Amid the closely-packed houses north of Columbia College lies a small lot of green space. Despite its size, from this modest beginning, a huge urban agriculture movement is taking root.   Volunteers come to the Columbia Center for Urban Agriculture's Smith and Fay Production Farm from around Columbia to get their hands dirty and discover the process of growing local, sustainable food.   Adam Saunders, one of the co-founders of Columbia Center for Urban Agriculture, said the organization's urban farm is just one of many local steps in a national movement toward sustainable agriculture.   “Urban farming just makes sense, because people live in the city, and people need food,” he said. “It makes people's food more accessible to them.”   To inform the community about where its food comes from, CCUA offers many classes, tours and volunteer hours. The classes they offer teach skills such as gardening, preserving food and cleaning chickens.   Saunders said he and his co-founders started the farm in hopes of bringing the community closer to its food.
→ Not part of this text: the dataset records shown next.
DFT results

rhombohedral Ag2 Bi1 Nb1 O6 (space group R3) was studied in GGA-PBEsol, where its V/N equals 13.6 Å^3/atom.
Within r²SCAN, the (100) surface of Ru2GeSi (space group P21) (19.2 Å film) is found to have an E_surf of 1.94 J/m².
Within GGA-PBEsol, Co2Cu (space group P2/m) is found to have an electronic density of states near the Fermi level (within about 0.2 eV) of 1.105 states/eV per atom, a spin polarization around the Fermi energy of -70.33 % and a largest single-site spin moment (m_max) of 1.673 Bohr magnetons.
the orthorhombic Ga2 La1 Ni1(100) surface (space group Cmmm) (8.5 Å film) was studied in r²SCAN, where its E_vac − EF equals 3.78 eV.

Hf2 Nb1 Tc3 (P4/mmm, no. 123) by vdW-DF3-opt2 -> total magnetic moment per atom 0.00 Bohr magnetons per atom
Al2 B2 Mn3 (Cmmm, no. 65) by revTPSS -> total magnetic moment per atom 0.15 Bohr magnetons per atom
Ag9 K3 S12 Sb4 (I-4, no. 82) by r²SCAN -> total magnetic moment per atom 0.00 Bohr magnetons per atom
B1 La6 N3 O6 (Cmcm, no. 63) by r²SCAN -> total magnetic moment per atom 0.00 Bohr magnetons per atom
Sb2 Zn1 Zr6 (P-62m, no. 189) by r²SCAN -> total magnetic moment per atom 0.00 Bohr magnetons per atom
Ba3 Ga4 O9 (P-1, no. 2) by r²SCAN0 -> total magnetic moment per atom 0.00 Bohr magnetons per atom
Bi1 Ca3 O1 (Pm-3m, no. 221) by r²SCAN+rVV10 (remark: the magnetic order is undecided) -> total magnetic moment per atom 0.04 Bohr magnetons per atom
La4 Te3 Zn1 (Pm-3m, no. 221) by r²SCAN+rVV10 -> total magnetic moment per atom 0.00 Bohr magnetons per atom
Be1 Mg1 P4 Sn2 (I-4, no. 82) by HSE06 -> total magnetic moment per atom 0.00 Bohr magnetons per atom
Hf3 Li1 Si3 (C2/m, no. 12) by r²SCAN -> total magnetic moment per atom 0.00 Bohr magnetons per atom
C40 CrSi2 by r²SCAN -> total magnetic moment per atom 0.00 Bohr magnetons per atom
Na1 Nb5 O15 Rb4 (Pm, no. 6) by HSEsol -> total magnetic moment per atom 0.00 Bohr magnetons per atom
LaRhO3 (Pnma) by r²SCAN -> total magnetic moment per atom 0.00 Bohr magnetons per atom
YVNi2Sn2 (R3m) by r²SCAN -> total magnetic moment per atom 0.00 Bohr magnetons per atom
Bi3 In1 S6 (P21/m, no. 11) by optB86b-vdW -> total magnetic moment per atom 0.00 Bohr magnetons per atom
Hf1 Te4 (P21/m, no. 11) by r²SCAN -> total magnetic moment per atom 0.00 Bohr magnetons per atom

We ran r2SCAN meta-GGA on C1 Ca1 O3 in P21/c and found that its ΔE_f is -2.4 eV/atom. Experimentally, C1 Ca1 O3 (limestone (calcite), R-3c) has a formation enthalpy of -1206.9 kJ/mol, or -2.5017 eV/atom (298.15 K).
When B8 Os1 W1 in Pmma is calculated with DFT (PBE), the ΔE_f is -0.1 eV/atom.
We ran r2SCAN meta-GGA on B1 Mg1 Rh3 in Pm-3m and found that its ΔE_f is -0.4 eV/atom.
We ran HSEsol on In1 K1 S2 in I4/mcm and found that its ΔE_f is -1.1 eV/atom.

DFT results

Tl₃BS₃ (P2₁/m) / r²SCAN / atomic volume: 26.0 A^3/atom; vs experiment: volume = 24.98 Å³/atom (diffraction)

Calculated properties

| Formula | Space group | Theory | Direction-averaged optical dielectric constant | Orientationally averaged refractive index in the long-wavelength limit |
|---|---|---|---|---|
| KRb3Br2Cl2F4 | Amm2 | r2SCAN+D3(BJ)-ATM | 2.574 | 1.604 |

Compound & Symmetry & Case & Theory & Energy of formation [eV] \\
\hline
MgTa$_{4}$Rh$_{5}$ & P4/mmm, no. 123 & neutral Rh antisite on the Mg site (Rh$_\text{Mg}$), 40-site supercell, all Δμ = 0 relative to the elemental phases & PBEsol & 1.4 \\
Sc$_{2}$Pt$_{4}$AlSi$_{3}$ & P$\bar{4}$m2, no. 115 & neutral Sc antisite on the Pt site (Sc$_\text{Pt}$) (site 3 of 3), 40-site supercell, all Δμ = 0 relative to the elemental phases & r2SCAN & 3.8 \\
First-principles data

Calculations on CsRu(PO4)2 (R-3) with r2SCAN yield a valence-band separation Ev1 − Ev2 within the VBM spin channel of 0.26 eV.

With r2SCAN, we obtain for Li2AgPuCl6 (R3) a Pu-site μ_spin magnitude (incl. SOC) of 4.55 μB and a total spin magnetization with SOC of 4.85 μB per formula unit.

Calculated properties

HSE06 predicts that tetragonal Cs₂InSe₂I (I-4m2) has a computed min. direct gap of 2.33 eV and a computed energy gap including spin-orbit interaction of 2.20 eV. r2SCAN predicts that Sc2ZrMo2C5 (R3m) has a mass per unit volume of 6.25 g/cm³, a ΔE vs. competing phases of 47 meV/atom, a cohesive energy of 6.83 eV per atom and a D(EF) of 0.45 per eV per atom. HSE06 predicts that monoclinic Lu₃HfV₃OsB₁₆ (Pm) has a magnetization M of 0.03 μB per atom. r2SCAN gives PtSe (P42/m) (temperature: 300) a c-axis lattice thermal conductivity at room temperature from the Boltzmann transport equation with r2SCAN of 14.56 W/mK. r2SCAN predicts that orthorhombic LaPd₄Ag (Cmmm) has a mass per unit volume of 9.84 g/cm³, a ΔE vs. competing phases of 20 meV/atom, a cohesive energy of 4.43 eV per atom and a D(EF) of 0.43 per eV per atom. r2SCAN0 predicts that monoclinic LuYB₂O₆ (C2/m) has a V/N of 10.5 Å3/atom. PBEsol gives TiNiSb2 (P-3m1) a compression modulus of 115 GPa. r2SCAN gives ScGaS3 (Cc) a V/N of 23.6 Å3/atom. r2SCAN predicts that the (131) surface plane of orthorhombic Sc₂TiB₅ (Cmcm) has a work function φ of 3.83 eV. r2SCAN predicts that tetragonal Li₂PtIn (P4/nmm) has a ⟨ε2^inter⟩ (λ = 800–2500 nm) of 33.1, an average C_abs/V of a small sphere in water (λ = 700–1350 nm) of 3.7 μm² per μm³ and an average C_abs/V of a small sphere in water (λ = 400–700 nm) of 24.2 μm² per μm³. Experiment gives GaF3 (R-3c) a bulk modulus of 28 GPa (powder, angle-dispersive X-ray diffraction up to 10 GPa). r2SCAN gives rhombohedral GaF₃ (R-3c) a compression modulus of 43 GPa. Boltzmann equation in r2SCAN+rVV10 gives orthorhombic MgAs₂Te₂Se₂ (Pnma) an off-diagonal fraction κOD/κL at room temperature (BTE, r2SCAN) of 7.43 %, a max/min LTC anisotropy at room temperature (DFT-r2SCAN + BTE) of 6.10, a lowest principal lattice thermal conductivity at room temperature from the phonon Boltzmann equation with r2SCAN force constants of 0.56 W/mK, an average frequency-normalised phonon linewidth at room temperature (Boltzmann transport, r2SCAN) of 2.50 % and an orientation-averaged phonon thermal conductivity at room temperature from r²SCAN Boltzmann transport calculations of 1.57 W/mK.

Calculated properties

trigonal Ti₁₀Ge₇ (space group P3̄1m); HSE06; density of states within about 0.4 eV of the Fermi energy 0.494 states/eV per atom
TiTaPt2Al4 (space group Pmm2), neutral Ti vacancy, 32-atom cell; r²SCAN+D3(BJ)-ATM; density of states within about 0.4 eV of the Fermi energy 0.561 states/eV per atom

“Our goal is for people to come out and see the garden, volunteer their time and, in the process, learn the fundamental skills and techniques of small scale, sustainable agriculture,” he said.   Volunteers can expect typical gardening work, such as hoeing, planting and harvesting plants. Not only does a volunteer learn how to complete these and other tasks, but they are also taught how a farm works from the soil up.

Saunders and his team teach volunteers lessons on a variety of topics, including how to prevent soil erosion and what seasons provide the best climate for certain crops.   MU senior Andrea Stone, who has an internship at CCUA, said there is a lot more to gardening than just harvesting plants.   “I love CCUA’s goal of teaching people and connecting them with where their food is from, ” she said. “What they teach promotes investing in where you live in, being more connected and making choices that will improve your community.”   The emphasis on community is apparent during volunteer hours, when volunteers and interns chatter away while clearing land for the next crop.

CCUA invites any community member into its farm to volunteer, take a class or take a tour to see how a real, local organic farm works.   MU sophomore Matt Cunetto, a plant science major, has seen his fair share of farms. After working on two other organic farms and the university research farm, he said this farm is different.   “It’s good to have a nice farm in the middle of the urban sprawl,” Cunetto said. “It’s important to try to eat local, because there are less preservatives and less fossil fuels to get food from farm to plate.”   Many think the manual labor of farming cannot be enjoyable. The people of CCUA hope to help the community see the simple joy of working hard to create good food.   “At school you get a grade for what you do," Cunetto said. "Here, you get something back for what you do. You can weed a whole row and look back and see what you did. It gives you a sense of accomplishment.”